The override reaches the section 2 fundamental freedoms, the section 7 to 14 legal rights, and the section 15 equality guarantee. Several rights are deliberately outside its reach: the section 3 to 5 democratic rights, section 6 mobility rights, the section 16 to 23 language guarantees, the section 35 Aboriginal and treaty rights in the Constitution Act, 1982, and the section 28 gender-equality clause (which is itself worded to operate notwithstanding the rest of the Charter). Section 33 was negotiated into the package during the November 1981 patriation talks as a compromise between Prime Minister Pierre Trudeau and seven dissenting premiers led by Saskatchewan's Allan Blakeney and Manitoba's Sterling Lyon.

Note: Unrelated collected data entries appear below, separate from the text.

- monoclinic CsKWO<sub>2</sub>F<sub>4</sub> [Cm], +1.5% biaxial strain in the (001) plane: r2SCAN (remark: without LO-TO splitting) highest zone-center phonon frequency 883 cm⁻¹
- tetragonal Zr<sub>2</sub>SiP<sub>3</sub> [P-4m2]: PBEsol (remark: without LO-TO splitting) highest zone-center phonon frequency 330 cm⁻¹
- SrZn2F6 [C2/m], +2.4% biaxial strain in the (001) plane, other dimensions held: PBEsol (remark: without LO-TO splitting) highest zone-center phonon frequency 440 cm⁻¹
- monoclinic HfSi<sub>2</sub>O<sub>6</sub> [Cm]: MACE-MPA-0 (machine-learned potential) (remark: without LO-TO splitting) highest zone-center phonon frequency 874 cm⁻¹
- rhombohedral La<sub>2</sub>SnSe [R-3m]: PBEsol (remark: without LO-TO splitting) highest zone-center phonon frequency 151 cm⁻¹
- Na2InGaS4 [I-42m]: PET-MAD-S 1.6 (machine-learned potential) (remark: without LO-TO splitting) highest zone-center phonon frequency 336 cm⁻¹
- double perovskite Ba<sub>2</sub>LuTaO<sub>6</sub>: BEEF-vdW (remark: without LO-TO splitting) highest zone-center phonon frequency 792 cm⁻¹
- tetragonal Mg<sub>4</sub>AuGa [I422], on the lattice of Mg4CuGa: r2SCAN (remark: without LO-TO splitting) highest zone-center phonon frequency 282 cm⁻¹
- arsenopyrite-type IrN<sub>2</sub>, -1.5% uniaxial strain along [100]: HSE06 (remark: without LO-TO splitting) highest zone-center phonon frequency 993 cm⁻¹
- rhombohedral Ba<sub>2</sub>CoGa [R3m], on the lattice of Ba2PtGa: r2SCAN (remark: without LO-TO splitting) highest zone-center phonon frequency 159 cm⁻¹
- trigonal GeSn<sub>2</sub>C<sub>3</sub> [P3m1]: MACE-MPA-0 (machine-learned potential) (remark: without LO-TO splitting) highest zone-center phonon frequency 609 cm⁻¹
- rhombohedral CuCN [R3m]: PET-MAD-S 1.6+D3(BJ) (machine-learned potential) (remark: without LO-TO splitting) highest zone-center phonon frequency 2112 cm⁻¹
- rhombohedral AgTlSe<sub>2</sub> [R-3m]: MACE-MPA-0 (machine-learned potential) (remark: without LO-TO splitting) highest zone-center phonon frequency 112 cm⁻¹
- tetragonal TaIr<sub>5</sub>Al<sub>4</sub> [P4/mmm]: PBEsol (remark: without LO-TO splitting) highest zone-center phonon frequency 450 cm⁻¹
- Ti3GaC [Cmcm], -2.4% uniaxial strain along [001]: PBEsol (remark: without LO-TO splitting) highest zone-center phonon frequency 665 cm⁻¹
- Zn2SSe [Pmm2]: PBEsol (remark: without LO-TO splitting) highest zone-center phonon frequency 319 cm⁻¹
- Ta3Pd2 [I4/mmm], -1% biaxial strain in the (001) plane: HSE06 (remark: without LO-TO splitting) highest zone-center phonon frequency 200 cm⁻¹
- tetragonal CaRhNiGa<sub>2</sub> [I-4m2]: HSE06 (remark: without LO-TO splitting) highest zone-center phonon frequency 267 cm⁻¹
- Hf2WGa3 [R-3m]: r2SCAN (remark: without LO-TO splitting) highest zone-center phonon frequency 322 cm⁻¹
- tetragonal AlBAs<sub>2</sub> [P-4m2], -1% biaxial strain in the (001) plane: PBEsol (remark: without LO-TO splitting) highest zone-center phonon frequency 612 cm⁻¹
- Zr3Co4Ge4 [Immm], -1.6% biaxial strain in the (001) plane: r2SCAN (remark: without LO-TO splitting) highest zone-center phonon frequency 316 cm⁻¹
- cubic TaNb [Fd-3m]: PET-OMat-S (machine-learned potential) (remark: without LO-TO splitting) highest zone-center phonon frequency 190 cm⁻¹
- BaMgPH [P63mc], -3% biaxial strain in the (0001) plane, other dimensions held: PET-OMAD-S+D3(BJ) (machine-learned potential) (remark: without LO-TO splitting) highest zone-center phonon frequency 1186 cm⁻¹
- tetragonal ScPt<sub>5</sub>Al<sub>2</sub> [I4/mmm]: PET-OMat-S (machine-learned potential) (remark: without LO-TO splitting) highest zone-center phonon frequency 346 cm⁻¹
- orthorhombic Si<sub>2</sub>Te [Cmcm], at 8 GPa: rVV10 (remark: without LO-TO splitting) highest zone-center phonon frequency 522 cm⁻¹
- tetragonal SrPtSi<sub>3</sub> [I4mm]: PET-OMAD-S (machine-learned potential) (remark: without LO-TO splitting) highest zone-center phonon frequency 378 cm⁻¹
- orthorhombic Li<sub>2</sub>SnO<sub>3</sub> [Cmmm], -1.2% uniaxial strain along [100]: LDA (remark: without LO-TO splitting) highest zone-center phonon frequency 650 cm⁻¹
- cubic Cu<sub>3</sub>BiS<sub>4</sub> [P-43m]: HSE06 (remark: without LO-TO splitting) highest zone-center phonon frequency 285 cm⁻¹
- Mg2EuAs2 [P-3m1], -1.5% biaxial strain in the (0001) plane: CHGNet 0.3.0 (machine-learned potential) (remark: without LO-TO splitting) highest zone-center phonon frequency 231 cm⁻¹
- chalcostibite CuSbS<sub>2</sub>: r2SCAN+D3(BJ) (remark: without LO-TO splitting) highest zone-center phonon frequency 350 cm⁻¹ [lab value: CuSbS2 (orthorhombic chalcostibite, Pnma): highest zone-centre phonon 332 cm⁻¹ (film, Raman spectroscopy)]
- monoclinic InGa<sub>3</sub>P<sub>2</sub>Sb<sub>2</sub> [Pm], -4.5% uniaxial strain along [100]: SevenNet-l3i5 (machine-learned potential) (remark: without LO-TO splitting) highest zone-center phonon frequency 324 cm⁻¹
- rhombohedral VSn<sub>2</sub>S<sub>6</sub> [R-3], on the lattice of ZrSn2S6: HSE06+D3(BJ) (remark: without LO-TO splitting) highest zone-center phonon frequency 325 cm⁻¹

Section 33 has been used in roughly two dozen statutes since 1982. Quebec used it in the Act respecting the Constitution Act, 1982 to attempt a blanket shield, and later in the language-of-signage provisions of Bill 178 following Ford v. Quebec (1988). Saskatchewan used it on back-to-work legislation in 1986. Alberta invoked it in the Marriage Amendment Act of 2000. Quebec used it again in Bill 21 (the Act respecting the laicity of the State, 2019) and Bill 96 (the French-language law of 2022). Ontario used it pre-emptively in the City of Toronto Act amendments of 2018 and again in Bill 28 (the Keeping Students in Class Act of 2022, repealed weeks later) and Bill 124 (a public-sector wage limit struck down on other grounds).

The constitutional balance struck by section 33 has been controversial since 1982. Defenders argue it preserves parliamentary sovereignty against judicial overreach; critics argue it makes rights conditional on political popularity. The Supreme Court of Canada has held that the use of section 33 is procedural rather than substantive: governments must invoke the clause expressly, but courts will not review whether the use is justified. The Quebec Court of Appeal upheld this approach in Hak v. Quebec (Attorney General) (2024) regarding Bill 21; the Supreme Court of Canada heard the appeal from March 23 to 26, 2026 in a four-day hearing and reserved judgment.

Why this matters for your test

The notwithstanding clause is one of the most distinctive features of the Canadian Constitution and a frequent topic in policy debate. Recognising section 33 and its five-year sunset gives candidates two specific anchors.